Outboard-powered bowriders are making a comeback, and the reason is colored green. As in the shade identified with both eco-friendliness...and money.
Once nearly extinct in the entry-level bowrider market, outboards find themselves back in demand, thanks to stricter emissions laws that necessitate stern-drive engines be fitted with fuel injection and exhaust catalysts in order to make the cleanliness grade. This tightening of the emissions belt, and the subsequent price bump that comes with it, means the low-horsepower stern-drive engine is about to be a thing of the past — and that good ol’ outboard is looking more and more attractive by the minute.
Ever wonder what the differences are between a boat equipped with an engine that resides below the sun pad and one equipped with power that hangs on the transom? we did, so we decided to hit the water with a pair of nearly identical Ebbtide 188s — one sporting an outboard, the other a stern-drive.
Here’s how they compared.
For the purposes of Boating’s test, one of the 188s sported a 115 hp Evinrude E-TEC outboard, the other a 190 hp MerCruiser 4.3-liter stern-drive. Obviously, that’s not an apples-to-apples comparison, but it’s the reality of today’s market.
The aforementioned emissions laws have pretty much done away with the availability of the once-popular 135 hp 3.0-liter stern-drive. While the days of the carbureted 4.3 may also be numbered, there are simply more of them in inventory, ensuring their availability in the near future.

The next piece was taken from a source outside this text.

Simulation summary

HSE06+D3 predicts that ordered In0.375Ga0.625Se0.625S0.375 (P3m1) (under 2 GPa pressure) has a volume change of -6.476 %. vdW-DF-cx gives Pb3SnSe4 (I4/mmm) (remark: doubtful: it includes the strain energy of another functional's geometry) an E_f of -0.59 eV per atom. rVV10 gives MoTe2 (C2/m) an E_f of -0.17 eV per atom. In experiments on MoTe2 (P21/m), the formation enthalpy is -84 kJ/mol (powder, 298.15 K, quoted from O'Hare and Hope). hybrid DFT (HSE06) predicts that Mg2ZnBN3 (P63/mmc) (-1.5% equibiaxial strain in (0001)) has a computed band gap Eg of 2.17 eV. DFT (r2SCAN) gives Ru8GaGe2 (Immm) a density of 11.06 g/cm3, an average nearest-neighbor distance of 2.463 Å, a length of lattice vector a of 4.096 Å, a b-axis length of 6.808 Å, a cell parameter along the c axis of 11.03 Å and a Ru-site bond distance averaged over the first neighbor shell of 2.729 Å. DFT-PBEsol gives Ba2La2O5 (P21/c) (+0.75% equibiaxial strain in (001)) a computed minimum direct band gap of 3.803 eV. GFN1-xTB (tight binding) gives WSe3 (P4/mbm) (remark: doubtful: it relaxed to a cell whose proportions differ from the given one's by over 8%) a computed minimum direct band gap of 0.864 eV. PET-OMAD-S (machine-learned potential) predicts that Ag7Al (I4/mmm) has a bulk modulus K of 112 GPa. DFT (r2SCAN) gives Sr2Hg3ZnGa4 (P-4m2) a bulk modulus K of 54 GPa. DFT (r2SCAN) predicts that TiAgCu2 (Pmm2) (on the lattice of CoAgCu2) has an average nearest-neighbor distance of 2.528 Å and an average Ti-site bond length (12 nearest neighbors) of 2.678 Å. vdW-DF-cx predicts that Ag5Cu3 (I4mm) has an electronic DOS in a window of about ±0.2 eV centered on the Fermi energy of 0.259 states/eV per atom. DFT (r2SCAN) gives InGa3Al2N6 (C222) (-1% biaxial strain in the (001) plane) a largest N–ligand distance in the first coordination shell of 2.110 Å and a lattice strain perpendicular to the (001) planes of 1.094 %. DFT (r2SCAN) predicts that KScRu2O6 (P4/mmm) has a length of lattice vector a of 3.935 Å, a cell parameter along the c axis of 7.432 Å, a density of 5.513 g/cm3, an average nearest-neighbor distance of 2.069 Å, a minimum first-shell distance around K of 2.783 Å and a largest K–ligand distance in the first coordination shell of 2.964 Å. vdW-DF3-opt2 predicts that KHgH3 (Pm-3m) has a computed band gap Eg of 0.00 eV. DFT-PBEsol gives Co3Si (Pm-3m) an electronic DOS in a window of about ±0.2 eV centered on the Fermi energy of 1.376 states/eV per atom, a mean Fermi velocity ⟨vF⟩ of 1.929 10⁵ m/s, a spin polarization near the Fermi level of -33.88 %, a Voigt–Reuss–Hill shear modulus of 135.2 GPa, a modulus of elasticity (Hill average) of 346.4 GPa and a c11 of 379.0 GPa. rMS-RPBEl predicts that Pb2CdSSe2 (I4mm) (-0.8% equibiaxial strain in (001)) has an electronic DOS in a window of about ±0.2 eV centered on the Fermi energy of 0.043 states/eV per atom. DFT (r2SCAN) gives BaSrPb (P4/nmm) a c13 of 16.77 GPa, a c33 of 43.92 GPa, a c44 of 10.08 GPa, an isotropic Poisson ratio (VRH) of 0.262, a polycrystalline longitudinal elastic wave velocity vl of 2.693 km/s and a vt (polycrystal) of 1.530 km/s. DFT (r2SCAN) predicts that CrPt6Au (P4/mmm) (spins ferromagnetic) has an E_f of -0.15 eV per atom. DFT (r2SCAN) predicts that hexagonal ZrO (+1.5% biaxial strain in (0001), no Poisson relaxation) has an electronic DOS in a window of about ±0.2 eV centered on the Fermi energy of 0.038 states/eV per atom and a half-trace of the in-plane stress tensor (compression negative) of 6.703 GPa. PET-MAD-S 1.6 (machine-learned potential) gives Pt3AuSn8 (R-3) an E_f of -0.29 eV per atom. vdW-DF-cx gives Fe5Al2Si (Fmmm) a net magnetization of 0.00 Bohr magnetons per atom. BLYP gives SrPdPO6 (P312) a volume per atom of 13.2 A^3/atom. hybrid DFT (HSE06) gives NaMg2AlSeS3 (Cm) (+1% equibiaxial strain in (010)) (remark: doubtful) a harmonic mean of the directional hole effective masses of 1.751 m0. hybrid DFT (HSE06) predicts that Th3P4-type La3Te4 has an electronic DOS in a window of about ±0.4 eV centered on the Fermi energy of 0.623 states/eV per atom. EV93 gives Ba2CaMoO6 (C2/m) (remark: doubtful) an electron effective mass m* of 0.98 m0. r2SCAN+D3(BJ) predicts that Ta2ZnBr6 (C2/m) (in the unit cell of Ta2CdBr6) has an average nearest-neighbor distance of 2.611 Å and an average Zn-site bond length (6 nearest neighbors) of 2.637 Å. hybrid DFT (HSE06) gives SrNi2P2 (I4/mmm) an electronic DOS in a window of about ±0.2 eV centered on the Fermi energy of 0.427 states/eV per atom, a Voigt–Reuss–Hill shear modulus of 41.53 GPa, a modulus of elasticity (Hill average) of 103.2 GPa, a c11 of 183.8 GPa, a c12 of 7.84 GPa and a c13 of 45.94 GPa. DFT (r2SCAN) gives CoIn8 (P-62m) (+1.5% equibiaxial strain in (0001)) a volume per atom of 23.7 A^3/atom. AM05 predicts that LaLuO3 (P3m1) (+0.75% uniaxial strain along [11-20]) has a computed minimum direct band gap of 4.365 eV. As measured, unstrained LaLuO3 (perovskite, Pnma) has an optical gap of 5.6 eV. DFT (LDA) gives Sr2Pt3AuGa4 (P-4m2) (in the unit cell of Sr2Pt3AuSn4) (remark: doubtful) an electronic DOS in a window of about ±0.2 eV centered on the Fermi energy of 0.476 states/eV per atom. rev-vdW-DF2 predicts that W2ReSSe5 (Cm) (-1.5% equibiaxial strain in (001)) has an electronic DOS in a window of about ±0.2 eV centered on the Fermi energy of 0.366 states/eV per atom, an E(ε) − E(0) of 5.273 meV/atom and a half-trace of the in-plane stress tensor (compression negative) of -2.852 GPa. DFT (r2SCAN) gives Pd2CuSn (P4/mmm) a volume per atom of 15.4 A^3/atom.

Despite what seemed like an obvious disadvantage on paper, the outboard proved a worthy competitor, part of which can be attributed to its significantly better power-to-weight ratio. Coupled with an Alpha drive, the MerCruiser 4.3 tips the scales at 865 pounds; by comparison, the Evinrude 115 weighs only 390.
Coming onto plane, the outboard came up and over the hump in 3.6 seconds, the stern-drive in 4.8. While the stern-drive’s greater torque likely helped it post the better time to 30 mph (seven seconds), the outboard still kept things close, hitting the mark less than one second later. The stern-drive’s added horsepower truly resulted in a clear advantage only at top speed. The 115 hp outboard peaked at 43 mph, while the 190 hp stern-drive continued on to finish just a fraction shy of 48 mph (47.9).
Torque is worth considering when you compare the two forms of power. It’s directly proportional to engine displacement, meaning the 4.3-liter stern-drive has a decided advantage. Torque has practical benefits, like allowing the boat to stay on plane at lower speeds or muscling a skier out of the water in a deepwater start.
Outboards are presumed to be more fuel-efficient at low speeds and stern-drives more efficient on the top end. Our test proved half that statement. Looking at the fuel-flow data of our two test boats (as well as results of several additional tests with similar engines), the outboard burned 30 percent less fuel at 5 mph. A big percentage, but a small difference in actual fuel burned. If you idle often, it results in savings. At 31 mph, the outboard consumed 7 gph, while the stern-drive burned 7.6 gph at 32 mph — nearly a dead heat. At its peak 43 mph, the outboard burned 11.1 gph for 3.79 mpg compared with the 48 mph, 2.77 mpg stern-drive’s 17 gph.